Nope. I wouldn't even bother with one last chance. I would say "have a nice life" to him and not as nicely as that, and walk away. That's my definition of full-on withdrawal.

Posted

This thread just makes me limp. Sorry, Star.

Posted
Nope. I wouldn't even bother with one last chance. I would say "have a nice life" to him and not as nicely as that, and walk away. That's my definition of full-on withdrawal.

 

I thought you have never been dumped? It's not always that easy, though I try to make it be.

Posted

I missed the post earlier where he said that he could not be in love right now or something really awful like that.

 

So, the Universe delivered him a ski to the head and he did not receive the message. Man, boys can be so dense.

 

Whats the plan Star. Did he say what his plans were besides, pulling away?

 

Did he make a choice about moving?

Posted

I'm so sorry Star :( I think the reason why I started to feel anger towards him was that i knew this was coming and that you'd take it like a sweetheart. I know you care about him but he was a dick, he broke up with you then tried having sex with you after you sat there crying over him!

 

It's silly but sometimes I just want to take you and introduce you to a guy who I know would treasure you.

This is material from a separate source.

Estimated by a model fitted to DFT

Crystal; System; Method; Remark; Transition level above valence band (-1/-2) [eV]
monoclinic HfO2; N_i-Ni_i complex; surrogate HSE06; shallow levels aren't counted; 3.62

You're so smart, kind and gorgeous, I know that millions of guys out there would love to get the chance to date you, I'm shocked that you haven't had better luck with love.

 

Good luck, hugs and :bunny::bunny::bunny:

Posted

It's silly but sometimes I just want to take you and introduce you to a guy who I know would treasure you.

 

She already knows me.

Posted
I thought you have never been dumped? It's not always that easy, though I try to make it be.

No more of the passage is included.